» WHAT TO DO
**A.** Using the passage on classification errors and the confusion matrix, answer each question briefly.
(i) Which two labels for the errors are described as more descriptive?
(ii) What value does the output report for Kappa?
(iii) Which metric is called the most common and most important?
**B.** Decide whether each statement agrees with the passage on classification errors and the confusion matrix. Reply yes or no to each, and quote the deciding words exactly.
(i) The confusionMatrix() function comes from the caret package.
(ii) The output shown is for the training data.
(iii) In the accuracy formula, I stands for an indicator function.

» PASSAGE SHOWN
########

In statistics, we label the errors Type I and Type II, but these are hard to remember. False Positive and False Negative are more descriptive, so we choose to use these.
The confusionMatrix()
function from the caret
package can be used to obtain a wealth of additional information, which we see output below for the test data. Note that we specify which category is considered “positive.”
train_con_mat = confusionMatrix(train_tab, positive = "Yes")
(test_con_mat = confusionMatrix(test_tab, positive = "Yes"))
## Confusion Matrix and Statistics
##
## actual
## predicted No Yes
## No 4361 23
## Yes 474 142
##
## Accuracy : 0.9006
## 95% CI : (0.892, 0.9088)
## No Information Rate : 0.967
## P-Value [Acc > NIR] : 1
##
## Kappa : 0.3287
## Mcnemar's Test P-Value : <2e-16
##
## Sensitivity : 0.8606
## Specificity : 0.9020
## Pos Pred Value : 0.2305
## Neg Pred Value : 0.9948
## Prevalence : 0.0330
## Detection Rate : 0.0284
## Detection Prevalence : 0.1232
## Balanced Accuracy : 0.8813
##
## 'Positive' Class : Yes
##
The most common, and most important metric is the classification accuracy.
\[ \text{Acc}(\hat{C}, \text{Data}) = \frac{1}{n}\sum_{i = 1}^{n}I(y_i = \hat{C}(\bf x_i)) \]
Here, \(I\) is an indicator function, so we are essentially calculating the proportion of predicted classes that match the true class.

########

» DATASET EXCERPT
["r²SCAN with independent particles and r²SCAN's gap, at 589 nm", "r²SCAN with independent particles and r²SCAN's gap, at long wavelengths"]}, {"method": "r²SCAN with independent particles and r²SCAN's gap, at 589 nm", "program": "our DFT code", "structure_from": "r²SCAN", "calculation": "an absorption spectrum", "qualified_as": {"refractive index": "not at the measured wavelength"}, "values": {"refractive index": 2.64}, "vCPU_hours": 0.0033, "longest_run": "Our DFT code, r²SCAN single point with independent-particle optics (2 atoms, 9×9×9 k-mesh, 6 empty bands): 2 s on 4 vCPUs (Intel Xeon)", "time_is_shared_with": ["r²SCAN with independent particles and r²SCAN's gap", "r²SCAN with independent particles and r²SCAN's gap, at long wavelengths"]}, {"method": "r²SCAN with independent particles and r²SCAN's gap, at long wavelengths", "program": "our DFT code", "structure_from": "r²SCAN", "calculation": "an absorption spectrum", "values": {"refractive index": 2.56}, "minus_measured": {"refractive index": 0.01}, "vCPU_hours": 0.0033, "longest_run": "Our DFT code, r²SCAN single point with independent-particle optics (2 atoms, 9×9×9 k-mesh, 6 empty bands): 2 s on 4 vCPUs (Intel Xeon)", "time_is_shared_with": ["r²SCAN with independent particles and r²SCAN's gap", "r²SCAN with independent particles and r²SCAN's gap, at 589 nm"]}, {"method": "r²SCAN+D3", "program": "our DFT code", "structure_from": "r²SCAN+D3", "calculation": "the dielectric response", "qualified_as": {"refractive index": "of the electrons alone, at long wavelengths"}, "values": {"static permittivity": 9.76, "electronic permittivity": 6.5, "refractive index": 2.55}, "minus_measured": {"static permittivity": 0.04, "electronic permittivity": -0.02, "refractive index": 0.0}, "vCPU_hours": 0.0089, "longest_run": "Our DFT code, r²SCAN+D3 DFPT Γ-point phonons, permittivity and Born charges with their ground state (2 atoms, 432 k-points, 576-point k-mesh for the field's response in a reduced basis): 8 s on 4 vCPUs (Intel Xeon)"}, {"method": "r²SCAN+D4", "program": "our DFT code", "structure_from": "r²SCAN+D4", "calculation": "the dielectric response", "values": {"static permittivity": 9.77}, "minus_measured": {"static permittivity": 0.05}, "vCPU_hours": 0.011, "longest_run": "Our DFT code, r²SCAN DFPT permittivity and Born charges with their ground state (2 atoms, 432 k-points, 576-point k-mesh for the field's response in a reduced basis): 6 s on 4 vCPUs (Intel Xeon)", "time_is_shared_with": ["r²SCAN"]}, {"method": "r²SCAN+rVV10", "program": "our DFT code", "structure_from": "r²SCAN+rVV10", "calculation": "the dielectric response", "values": {"static permittivity": 9.79}, "minus_measured": {"static permittivity": 0.07}, "vCPU_hours": 0.029, "longest_run": "Our DFT code, r²SCAN DFPT permittivity and Born charges with their ground state (2 atoms, 432 k-points, 576-point k-mesh for the field's response in a reduced basis): 19 s on 4 vCPUs (Intel Xeon)", "time_is_shared_with": ["r²SCAN"]}], "hybrid functionals": [{"method": "B3LYP", "program": "our DFT code", "structure_from": "B3LYP", "calculation": "the dielectric response", "qualified_as": {"refractive index": "of the electrons alone, at long wavelengths"}, "values": {"static permittivity": 9.44, "electronic permittivity": 6.19, "refractive index": 2.49}, "minus_measured": {"static permittivity": -0.28, "electronic permittivity": -0.33, "refractive index": -0.06}, "vCPU_hours": 0.16, "longest_run": "Our DFT code, B3LYP DFPT permittivity and Born charges with their ground state (2 atoms, 432 k-points): 18 s on 16 vCPUs (Intel Xeon)"}, {"method": "HSE06", "program": "our DFT code", "structure_from": "HSE06", "calculation": "the dielectric response", "qualified_as": {"refractive index": "of the electrons alone, at long wavelengths"}, "values": {"static permittivity": 9.6, "electronic permittivity": 6.37, "refractive index": 2.52}, "minus_measured": {"static permittivity": -0.12, "electronic permittivity": -0.15, "refractive index": -0.03}, "vCPU_hours": 0.52, "longest_run": "Our DFT code, HSE06 DFPT permittivity and Born charges with their ground state (2 atoms, 5×5×5 k-mesh, 6×6×6 k-mesh for the field's response in a reduced basis, 4×4×4 k-mesh for the exact exchange in that response): 1.8 min on 16 vCPUs (Intel Xeon)"}, {"method": "HSE06", "program": "our DFT code", "structure_from": "r²SCAN", "calculation": "the electrons' response", "qualified_as": {"electronic permittivity": "on the structure from r²SCAN", "refractive index": "on the structure from r²SCAN, of the electrons alone, at long wavelengths"}, "values": {"electronic permittivity": 6.39, "refractive index": 2.53}, "minus_measured": {"electronic permittivity": -0.13, "refractive index": -0.02}, "vCPU_hours": 0.058, "longest_run": "Our DFT code, HSE06 DFPT permittivity and Born charges with their ground state (2 atoms, 5×5×5 k-mesh, 6×6×6 k-mesh for the field's response in a reduced basis, 4×4×4 k-mesh for the exact exchange in that response): 7 s on 16 vCPUs (Intel Xeon)"}, {"method": "HSE06+D3", "program": "our DFT code", "structure_from": "HSE06+D3", "calculation": "the dielectric response", "qualified_as": {"refractive index": "of the electrons alone, at long wavelengths"}, "values": {"static permittivity": 9.5, "electronic permittivity": 6.32, "refractive index": 2.51}, "minus_measured": {"static permittivity": -0.22, "electronic permittivity": -0.2, "refractive index": -0.04}, "vCPU_hours": 0.089, "longest_run": "Our DFT code, HSE06+D3 DFPT Γ-point phonons with their ground state (2 atoms, 432 k-points): 9 s on 16 vCPUs (Intel Xeon)"}, {"method": "HSEsol", "program": "our DFT code", "structure_from": "HSEsol", "calculation": "the dielectric response", "qualified_as": {"refractive index": "of the electrons alone, at long wavelengths"}, "values": {"static permittivity": 9.61, "electronic permittivity": 6.39, "refractive index": 2.53}, "minus_measured": {"static permittivity": -0.11, "electronic permittivity": -0.13, "refractive index": -0.02}, "vCPU_hours": 0.093, "longest_run": "Our DFT code, HSEsol DFPT Γ-point phonons with their ground state (2 atoms, 432 k-points): 10 s on 16 vCPUs (Intel Xeon)"}, {"method": "PBE0", "program": "our DFT code", "structure_from": "PBE0", "calculation": "the dielectric response", "qualified_as": {"refractive index": "of the electrons alone, at long wavelengths"}, "values": {"static permittivity": 9.49, "electronic permittivity": 6.27, "refractive index": 2.5}, "minus_measured": {"static permittivity": -0.23, "electronic permittivity": -0.25, "refractive index": -0.05}, "vCPU_hours": 0.14, "longest_run": "Our DFT code, PBE0 DFPT permittivity and Born charges with their ground state (2 atoms, 432 k-points): 16 s on 16 vCPUs (Intel Xeon)"}, {"method": "r²SCAN with independent particles and HSE06's gap", "program": "our DFT code", "structure_from": "r²SCAN", "calculation": "an absorption spectrum", "values": {"electronic permittivity": 6.12}, "minus_measured": {"electronic permittivity": -0.4}, "vCPU_hours": 0.048, "longest_run": "Our DFT code, HSE06 single point with band energies (2 atoms, 432 k-points, bands at 1 k-point): 9 s on 16 vCPUs (Intel Xeon)", "time_is_shared_with": ["r²SCAN with independent particles and HSE06's gap, at 589 nm", "r²SCAN with independent particles and HSE06's gap, at long wavelengths"]}, {"method": "r²SCAN with independent particles and HSE06's gap, at 589 nm", "program": "our DFT code", "structure_from": "r²SCAN", "calculation": "an absorption spectrum", "qualified_as": {"refractive index": "not at the measured wavelength"}, "values": {"refractive index": 2.54}, "vCPU_hours": 0.048, "longest_run": "Our DFT code, HSE06 single point with band energies (2 atoms, 432 k-points, bands at 1 k-point): 9 s on 16 vCPUs (Intel Xeon)", "time_is_shared_with": ["r²SCAN with independent particles and HSE06's gap", "r²SCAN with independent particles and HSE06's gap, at long wavelengths"]}, {"method": "r²SCAN with independent particles and HSE06's gap, at long wavelengths", "program": "our DFT code", "structure_from": "r²SCAN", "calculation": "an absorption spectrum", "values": {"refractive index": 2.47}, "minus_measured": {"refractive index": -0.08}, "vCPU_hours": 0.048, "longest_run": "Our DFT code, HSE06 single point with band energies (2 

0.3344, 0.6665, 0.0013], ["Si", 0.3382, 0.1705, 0.9985], ["Si", 0.5006, 0.4989, 0.0018], ["Si", 0.6715, 0.8353, 0.0005], ["Si", 0.5026, 0.9987, 0.9965], ["Si", 0.6664, 0.3335, 0.0033], ["Si", 0.831, 0.6649, 0.0007], ["Si", 0.8361, 0.164, 0.0004], ["C", 0.1637, 0.6604, 0.0135], ["C", 0.3329, 0.9972, 0.0098], ["C", 0.1705, 0.1699, 0.0118], ["C", 0.3344, 0.5006, 0.0136], ["C", 0.5026, 0.8352, 0.0124], ["C", 0.4989, 0.3314, 0.0151], ["C", 0.6663, 0.6672, 0.0136], ["C", 0.8361, 0.9997, 0.0149], ["C", 0.667, 0.1639, 0.0121], ["C", 0.8312, 0.5003, 0.0151], ["C", 0.0024, 0.8318, 0.0123], ["C", 0.9991, 0.3319, 0.0133], ["Si", 0.1655, 0.6652, 0.0532], ["Si", 0.3333, 0.9994, 0.052], ["Si", 0.1678, 0.1676, 0.0527], ["Si", 0.3332, 0.5, 0.0535], ["Si", 0.5008, 0.8344, 0.0528], ["Si", 0.4992, 0.3327, 0.0541], ["Si", 0.6667, 0.6669, 0.0535], ["Si", 0.8337, 0.0, 0.0539], ["Si", 0.6663, 0.1651, 0.0529], ["Si", 0.8332, 0.5004, 0.0541], ["Si", 0.0007, 0.8327, 0.0529], ["Si", 0.9998, 0.333, 0.0532], ["C", 0.1667, 0.5, 0.0665], ["C", 0.3333, 0.8333, 0.0665], ["C", 0.1667, 1.0, 0.0665], ["C", 0.3333, 0.3333, 0.0665], ["C", 0.5, 0.6667, 0.0665], ["C", 0.5, 0.1667, 0.0665], ["C", 0.6667, 0.5, 0.0665], ["C", 0.8333, 0.8333, 0.0665], ["C", 0.6667, 1.0, 0.0665], ["C", 0.8333, 0.3333, 0.0665], ["C", 0.0, 0.6667, 0.0665], ["C", 0.0, 0.1667, 0.0665], ["Si", 0.1667, 0.5, 0.1065], ["Si", 0.3333, 0.8333, 0.1065], ["Si", 0.1667, 1.0, 0.1065], ["Si", 0.3333, 0.3333, 0.1065], ["Si", 0.5, 0.6667, 0.1065], ["Si", 0.5, 0.1667, 0.1065], ["Si", 0.6667, 0.5, 0.1065], ["Si", 0.8333, 0.8333, 0.1065], ["Si", 0.6667, 1.0, 0.1065], ["Si", 0.8333, 0.3333, 0.1065], ["Si", 0.0, 0.6667, 0.1065], ["Si", 0.0, 0.1667, 0.1065], ["C", 0.1667, 0.6667, 0.1199], ["C", 0.3333, 0.0, 0.1199], ["C", 0.1667, 0.1667, 0.1199], ["C", 0.3333, 0.5, 0.1199], ["C", 0.5, 0.8333, 0.1199], ["C", 0.5, 0.3333, 0.1199], ["C", 0.6667, 0.6667, 0.1199], ["C", 0.8333, 0.0, 0.1199], ["C", 0.6667, 0.1667, 0.1199], ["C", 0.8333, 0.5, 0.1199], ["C", 0.0, 0.8333, 0.1199], ["C", 0.0, 0.3333, 0.1199], ["Si", 0.1667, 0.6667, 0.1598], ["Si", 0.3333, 0.0, 0.1598], ["Si", 0.1667, 0.1667, 0.1598], ["Si", 0.3333, 0.5, 0.1598], ["Si", 0.5, 0.8333, 0.1598], ["Si", 0.5, 0.3333, 0.1598], ["Si", 0.6667, 0.6667, 0.1598], ["Si", 0.8333, 0.0, 0.1598], ["Si", 0.6667, 0.1667, 0.1598], ["Si", 0.8333, 0.5, 0.1598], ["Si", 0.0, 0.8333, 0.1598], ["Si", 0.0, 0.3333, 0.1598], ["C", 1.0, 0.5, 0.173], ["C", 0.1667, 0.8333, 0.173], ["C", 0.0, 0.0, 0.173], ["C", 0.1667, 0.3333, 0.173], ["C", 0.3333, 0.6667, 0.173], ["C", 0.3333, 0.1667, 0.173], ["C", 0.5, 0.5, 0.173], ["C", 0.6667, 0.8333, 0.173], ["C", 0.5, 1.0, 0.173], ["C", 0.6667, 0.3333, 0.173], ["C", 0.8333, 0.6667, 0.173], ["C", 0.8333, 0.1667, 0.173], ["Si", 1.0, 0.5, 0.2131], ["Si", 0.1667, 0.8333, 0.2131], ["Si", 0.0, 0.0, 0.2131], ["Si", 0.1667, 0.3333, 0.2131], ["Si", 0.3333, 0.6667, 0.2131], ["Si", 0.3333, 0.1667, 0.2131], ["Si", 0.5, 0.5, 0.2131], ["Si", 0.6667, 0.8333, 0.2131], ["Si", 0.5, 1.0, 0.2131], ["Si", 0.6667, 0.3333, 0.2131], ["Si", 0.8333, 0.6667, 0.2131], ["Si", 0.8333, 0.1667, 0.2131], ["C", 0.1667, 0.6667, 0.2264], ["C", 0.3333, 0.0, 0.2264], ["C", 0.1667, 0.1667, 0.2264], ["C", 0.3333, 0.5, 0.2264], ["C", 0.5, 0.8333, 0.2264], ["C", 0.5, 0.3333, 0.2264], ["C", 0.6667, 0.6667, 0.2264], ["C", 0.8333, 0.0, 0.2264], ["C", 0.6667, 0.1667, 0.2264], ["C", 0.8333, 0.5, 0.2264], ["C", 0.0, 0.8333, 0.2264], ["C", 0.0, 0.3333, 0.2264], ["H", 0.1667, 0.6667, 0.249], ["H", 0.3333, 0.0, 0.249], ["H", 0.1667, 0.1667, 0.249], ["H", 0.3333, 0.5, 0.249], ["H", 0.5, 0.8333, 0.249], ["H", 0.5, 0.3333, 0.249], ["H", 0.6667, 0.6667, 0.249], ["H", 0.8333, 0.0, 0.249], ["H", 0.6667, 0.1667, 0.249], ["H", 0.8333, 0.5, 0.249], ["H", 0.0, 0.8333, 0.249], ["H", 0.0, 0.3333, 0.249], ["O", 0.9221, 0.0295, 0.8227], ["Si", 0.3285, 0.1758, 0.6498], ["O", 0.3102, 0.1647, 0.6159], ["Si", 0.1449, 0.3739, 0.8386], ["O", 0.0759, 0.0481, 0.7779], ["O", 0.1762, 0.1043, 0.6686], ["O", 0.5445, 0.3999, 0.8216], ["O", 0.5633, 0.8913, 0.7773], ["O", 0.0334, 0.675, 0.7187], ["O", 0.3418, 0.4627, 0.9184], ["O", 0.0008, 0.4785, 0.6132], ["O", 0.1885, 0.534, 0.8285], ["O", 0.9363, 0.3345, 0.7941], ["O", 0.3146, 0.2157, 0.8968], ["Si", 0.8427, 0.0908, 0.7211], ["O", 0.3915, 0.7998, 0.8204], ["O", 0.1714, 0.2735, 0.8144], ["Si", 0.2291, 0.4298, 0.7235], ["O", 0.3553, 0.6898, 0.6153], ["Si", 0.0815, 0.0915, 0.8107], ["O", 0.86, 0.9993, 0.9204], ["O", 0.9353, 0.031, 0.7038], ["O", 0.9522, 0.4783, 0.9666], ["O", 0.7295, 0.7607, 0.8915], ["O", 0.7286, 0.5528, 0.8617], ["Si", 0.7664, 0.9906, 0.835], ["Si", 0.2549, 0.3274, 0.8959], ["O", 0.1699, 0.6746, 0.7843], ["O", 0.4443, 0.6104, 0.7952], ["Zr", 0.2098, 0.7734, 0.7477], ["O", 0.641, 0.8247, 0.6152], ["O", 0.5099, 0.9976, 0.9612], ["Si", 0.4983, 0.762, 0.636], ["O", 0.5018, 0.483, 0.9675], ["O", 0.1601, 0.3964, 0.756], ["O", 0.41, 0.087, 0.6591], ["Zr", 0.8198, 0.5138, 0.9402], ["O", 0.7681, 0.0, 0.8688], ["O", 0.2478, 0.3773, 0.864], ["Si", 0.8355, 0.2826, 0.6742], ["O", 0.5937, 0.9164, 0.9123], ["O", 0.4021, 0.5049, 0.7242], ["O", 0.5079, 0.891, 0.6567], ["O", 0.0984, 0.2822, 0.9116], ["O", 0.7737, 0.372, 0.8333], ["O", 0.5879, 0.4997, 0.7609], ["Zr", 0.4405, 0.421, 0.7902], ["Si", 0.0008, 0.5101, 0.7146], ["Si", 0.1389, 0.8957, 0.8512], ["O", 0.6826, 0.1766, 0.661], ["O", 0.8542, 0.6878, 0.6127], ["Si", 0.405, 0.1385, 0.8855], ["O", 0.9345, 0.4235, 0.7438], ["O", 0.9091, 0.1603, 0.7519], ["O", 0.4949, 0.4977, 0.6126], ["O", 0.1678, 0.3596, 0.9654], ["O", 0.1399, 0.8348, 0.6148], ["O", 0.1449, 0.5488, 0.929], ["Si", 0.5125, 0.7784, 0.8038], ["O", 0.2579, 0.9589, 0.7628], ["Si", 0.9985, 0.3316, 0.6234], ["O", 0.3337, 0.6742, 0.9667], ["Si", 0.5576, 0.8546, 0.744], ["Si", 0.9922, 0.8296, 0.6266], ["O", 0.9777, 0.8241, 0.8653], ["Zr", 0.8322, 0.6281, 0.6812], ["O", 0.1561, 0.7815, 0.9639], ["O", 0.8553, 0.2259, 0.7039], ["O", 0.8415, 0.1434, 0.9658], ["O", 0.1462, 0.3355, 0.6136], ["O", 0.6534, 0.3415, 0.9686], ["O", 0.1586, 0.5238, 0.7098], ["Si", 0.6452, 0.3953, 0.8465], ["Si", 0.8473, 0.0014, 0.9539], ["O", 0.7009, 0.8584, 0.9662], ["Si", 0.4842, 0.9622, 0.927], ["Si", 0.9849, 0.3272, 0.7624], ["Si", 0.2195, 0.6912, 0.8174], ["O", 0.9747, 0.2993, 0.8465], ["O", 0.3258, 0.8223, 0.922], ["Si", 0.832, 0.6945, 0.881], ["O", 0.8232, 0.655, 0.9662], ["O", 0.6944, 0.5999, 0.7111], ["Si", 0.5175, 0.5017, 0.6458], ["O", 0.9804, 0.3222, 0.6573], ["O", 0.1585, 0.0197, 0.8285], ["O", 0.164, 0.2861, 0.7049], ["O", 0.4101, 0.3447, 0.6597], ["O", 0.3928, 0.7979, 0.7336], ["O", 0.4925, 0.6347, 0.6565], ["O", 0.6716, 0.9859, 0.7245], ["Si", 0.1843, 0.42, 0.9337], ["O", 0.6155, 0.7429, 0.7422], ["O", 0.5134, 0.022, 0.6133], ["Si", 0.8493,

########

» RESULTS OF THE EXERCISE
**A.**
(i) False Positive and False Negative
(ii) 0.3287
(iii) The classification accuracy

**B.**
(i) Yes: "function from the caret"
(ii) No: "which we see output below for the test data"
(iii) Yes: "is an indicator function"